Lastly, the great puzzle of the end where a soft thing pierces a hard thing. In reverse it might be read in terms of sexual penetration but Chiara didn't think so. However we read it it remained enigmatic. Perhaps the most persuasive notion was the possibility that the idea of love, as communicated in the allegories, was a source of 'soft power' that might alleviate or redeem the hard imperatives of desire or simply romantic love.

This is the version, after all the discussion and hard thinking, that Chiara sent on after the course.

How to look
a stained glass window, a canvas,
a fresco, a drawing -
it takes two
burning, inside, an idea of rain
(outside the large air of the city)
to cling to admire to not understand
maybe the statures the allegories
telling each other what we know or what we guess
memory and imagination shedding light
and feeling like walls so soft
they pierce that nail called love.


This version shortens breath and has grown in ardency as a result. It sings and has music.

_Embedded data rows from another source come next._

Output of a DFT surrogate for materials that may not exist (not simulated directly).

Compound & Method & Remark & Electron barrier [eV] \\
\hline
LaPd5 on BAs(001) & ML-r²SCAN with HSE06 band edges & this method failed a lab check & 1.4 \\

formula  space group  functional  remark  result
Se1 Tl35 (10-10)  P-6m2  ML-DFT (r2SCAN)  -  surface formation energy 0.28 J m-2
amorphous W45Cu41Al14  -  ML-DFT (r2SCAN)  a learned potential made the glass  mass density ρm 13.21 g/cc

But one could discuss the poem and its translation for ever. The analogy I often used in conversation was the mixing deck in music. You can turn up this or that instrument within the poem. Finally you settle on something because it sounds right, or persuasive, or powerful. That's as good as it gets. If the original poem turns out to be attractive to other translators their own remix will provide a slightly different experience. As of course will the original poem to its various Italian readers.

The image we occasionally returned to was the Venn diagram where the combined overlaps indicated broad agreement as to the 'location' and 'core' of the poem, those versions with some element in the common overlap indicated individual readings and those outside all of them suggested an idiosyncrasy of some sort.